EXTRACT PROVIDED:
Introduction interAptiv and microAptiv Architectures
POST A COMMENT

40 Comments

View All Comments

  • sheh - Thursday, May 10, 2012 - link

    Even a Pentium 1 (if not even 486es or 386es, although with some missing useful instructions) can do preemptive multithreading fine, so it seems unlikely modern ARM CPUs are incapable of that much. There are also multi-core ARMs which by definition are multithreaded, so the article must be referring to something more elaborate, no? Reply
  • quadrivial - Thursday, May 10, 2012 - link

    MIPS licensees have some beastly processors designed for networking. One example company is Netlogic

    http://www.netlogicmicro.com/Products/MultiCore/in...

    Interestingly, AMD had a MIPS license and may still have one as the company that purchased the MIPS division in 2006 (back when AMD was selling several divisions to make ends meet) already had a MIPS license.
    Reply
  • Penti - Thursday, May 10, 2012 - link

    AMD's Alchemy MIPS line ended up with just that company NetLogic Microsystems via RMI. It is totally unremarkable and pointless if they are still a MIPS licensee or not, there are several x86-licenses not used too. Intel is still (ARM11/ARM7) a ARM licensee too. They would still need to license the synthesizeable IP-cores if they don't like to make their own architecture/design. MIPS doesn't list AMD as a licensee however. Broadcom itself has some impressive MIPS designs and happen to own Netlogic. Reply
  • quadrivial - Friday, May 11, 2012 - link

    I agree with you on almost everything.

    The big game changer here is a new focus on mobile combined with non-competitive chips. AMD has a game plan for laptops (trinity). AMD has a plan for desktop and servers (piledriver).

    What is AMD's move for tablets and smartphones? The best current option is the 28nm shrink of Brazos. That chip will be a possibility for tablets, but it will be too power hungry for phones. A redesign for lower power is too time-consuming (a couple of years). The better option could be to pair an existing CPU with an existing GPU. The Brazos GPU would work and, as a bonus, would be very competitive even if the processor launched in a few months (and adding another shader array wouldn't be too difficult). On the CPU side, an already-designed MIPS processor could be a great match. Power consumption and die size would decrease while performance would remain about the same (future integration of x86 like that done with Loongson would be possible if desired). In addition, companies that are skeptical of the x86 label on their mobile products would be satisfied.

WHAT NEEDS TO BE DONE:
Using the comment thread on MIPS processors, answer the following.
1. Which company does quadrivial give as an example in the comment of Thursday, May 10, 2012?
2. According to Penti, which company happens to own Netlogic?
3. What does quadrivial call the best current option for tablets and smartphones?

RECORDED DATA:
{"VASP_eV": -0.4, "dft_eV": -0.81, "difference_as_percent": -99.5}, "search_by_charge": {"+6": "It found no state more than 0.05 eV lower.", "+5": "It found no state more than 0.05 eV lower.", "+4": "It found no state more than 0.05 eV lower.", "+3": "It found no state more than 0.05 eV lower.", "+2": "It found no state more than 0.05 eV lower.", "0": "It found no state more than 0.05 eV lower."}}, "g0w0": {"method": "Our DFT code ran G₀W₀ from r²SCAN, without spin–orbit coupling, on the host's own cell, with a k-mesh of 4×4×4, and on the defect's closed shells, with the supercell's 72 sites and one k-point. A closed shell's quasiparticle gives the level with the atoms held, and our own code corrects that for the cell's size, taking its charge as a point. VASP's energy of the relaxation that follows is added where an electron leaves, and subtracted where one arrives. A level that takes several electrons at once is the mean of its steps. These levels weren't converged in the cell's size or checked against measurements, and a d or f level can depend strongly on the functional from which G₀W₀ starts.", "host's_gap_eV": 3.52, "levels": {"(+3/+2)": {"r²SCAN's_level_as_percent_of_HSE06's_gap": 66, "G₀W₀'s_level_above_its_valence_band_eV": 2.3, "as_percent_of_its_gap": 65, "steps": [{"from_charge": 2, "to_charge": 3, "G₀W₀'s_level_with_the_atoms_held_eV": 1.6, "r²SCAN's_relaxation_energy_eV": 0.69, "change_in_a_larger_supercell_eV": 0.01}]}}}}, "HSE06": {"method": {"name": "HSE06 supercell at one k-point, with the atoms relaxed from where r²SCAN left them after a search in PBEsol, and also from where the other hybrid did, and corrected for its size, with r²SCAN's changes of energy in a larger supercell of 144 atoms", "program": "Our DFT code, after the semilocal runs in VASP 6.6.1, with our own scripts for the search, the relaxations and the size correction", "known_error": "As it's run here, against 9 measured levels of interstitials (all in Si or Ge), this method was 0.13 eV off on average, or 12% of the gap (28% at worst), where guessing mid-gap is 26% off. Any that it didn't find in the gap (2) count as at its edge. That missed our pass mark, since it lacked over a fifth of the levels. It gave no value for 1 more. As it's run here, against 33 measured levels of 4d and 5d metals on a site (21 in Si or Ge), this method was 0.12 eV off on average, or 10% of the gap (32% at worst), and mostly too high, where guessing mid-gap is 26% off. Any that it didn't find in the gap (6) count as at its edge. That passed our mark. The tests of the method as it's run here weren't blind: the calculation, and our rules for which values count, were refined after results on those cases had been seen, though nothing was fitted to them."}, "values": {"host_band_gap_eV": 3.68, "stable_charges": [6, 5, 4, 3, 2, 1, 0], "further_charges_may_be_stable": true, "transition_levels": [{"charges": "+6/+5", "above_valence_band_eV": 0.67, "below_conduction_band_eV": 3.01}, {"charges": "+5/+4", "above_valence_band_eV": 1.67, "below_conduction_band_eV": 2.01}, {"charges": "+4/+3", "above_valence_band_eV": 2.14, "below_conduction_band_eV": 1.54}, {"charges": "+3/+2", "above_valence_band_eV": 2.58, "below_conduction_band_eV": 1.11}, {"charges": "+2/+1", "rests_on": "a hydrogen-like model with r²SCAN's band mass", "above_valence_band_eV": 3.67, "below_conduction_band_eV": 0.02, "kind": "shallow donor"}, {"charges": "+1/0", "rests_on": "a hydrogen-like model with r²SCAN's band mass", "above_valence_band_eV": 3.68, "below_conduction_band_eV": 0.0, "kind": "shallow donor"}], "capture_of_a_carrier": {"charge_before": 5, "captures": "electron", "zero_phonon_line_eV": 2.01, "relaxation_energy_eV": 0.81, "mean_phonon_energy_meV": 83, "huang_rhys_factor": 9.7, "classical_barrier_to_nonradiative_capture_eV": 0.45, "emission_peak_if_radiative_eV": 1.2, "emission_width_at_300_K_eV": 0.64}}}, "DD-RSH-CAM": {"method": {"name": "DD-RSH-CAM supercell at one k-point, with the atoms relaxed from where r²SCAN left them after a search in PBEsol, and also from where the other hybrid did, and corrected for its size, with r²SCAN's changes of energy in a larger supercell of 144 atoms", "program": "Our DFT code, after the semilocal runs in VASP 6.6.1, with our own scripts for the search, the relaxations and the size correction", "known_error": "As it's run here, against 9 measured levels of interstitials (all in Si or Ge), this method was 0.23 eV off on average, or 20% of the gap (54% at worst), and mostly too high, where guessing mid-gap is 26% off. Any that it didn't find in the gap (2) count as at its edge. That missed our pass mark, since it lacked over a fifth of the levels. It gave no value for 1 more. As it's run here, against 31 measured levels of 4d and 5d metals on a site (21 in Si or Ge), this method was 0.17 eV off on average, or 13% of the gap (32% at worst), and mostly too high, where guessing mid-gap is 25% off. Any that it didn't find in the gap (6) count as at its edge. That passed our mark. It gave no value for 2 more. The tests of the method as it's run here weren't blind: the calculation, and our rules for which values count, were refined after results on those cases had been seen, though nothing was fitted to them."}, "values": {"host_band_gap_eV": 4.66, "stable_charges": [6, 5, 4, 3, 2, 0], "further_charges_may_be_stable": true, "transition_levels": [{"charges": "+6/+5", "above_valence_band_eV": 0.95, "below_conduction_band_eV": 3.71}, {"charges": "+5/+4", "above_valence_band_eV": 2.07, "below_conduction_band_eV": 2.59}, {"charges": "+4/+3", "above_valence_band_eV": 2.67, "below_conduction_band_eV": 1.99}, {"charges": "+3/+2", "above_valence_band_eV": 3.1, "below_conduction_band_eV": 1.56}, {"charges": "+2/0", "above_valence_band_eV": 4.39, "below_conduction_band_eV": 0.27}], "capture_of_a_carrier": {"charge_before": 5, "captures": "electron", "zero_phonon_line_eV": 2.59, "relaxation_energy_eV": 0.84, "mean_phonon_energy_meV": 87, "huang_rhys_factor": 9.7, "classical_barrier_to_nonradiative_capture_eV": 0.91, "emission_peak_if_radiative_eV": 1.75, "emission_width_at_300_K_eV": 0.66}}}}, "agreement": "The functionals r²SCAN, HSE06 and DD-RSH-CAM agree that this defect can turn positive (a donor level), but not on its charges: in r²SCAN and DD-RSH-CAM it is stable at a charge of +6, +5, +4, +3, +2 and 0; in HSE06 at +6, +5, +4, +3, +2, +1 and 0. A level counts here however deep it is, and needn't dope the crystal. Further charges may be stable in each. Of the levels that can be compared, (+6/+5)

COMPLETED TASK:
1. Netlogic
2. Broadcom
3. The 28nm shrink of Brazos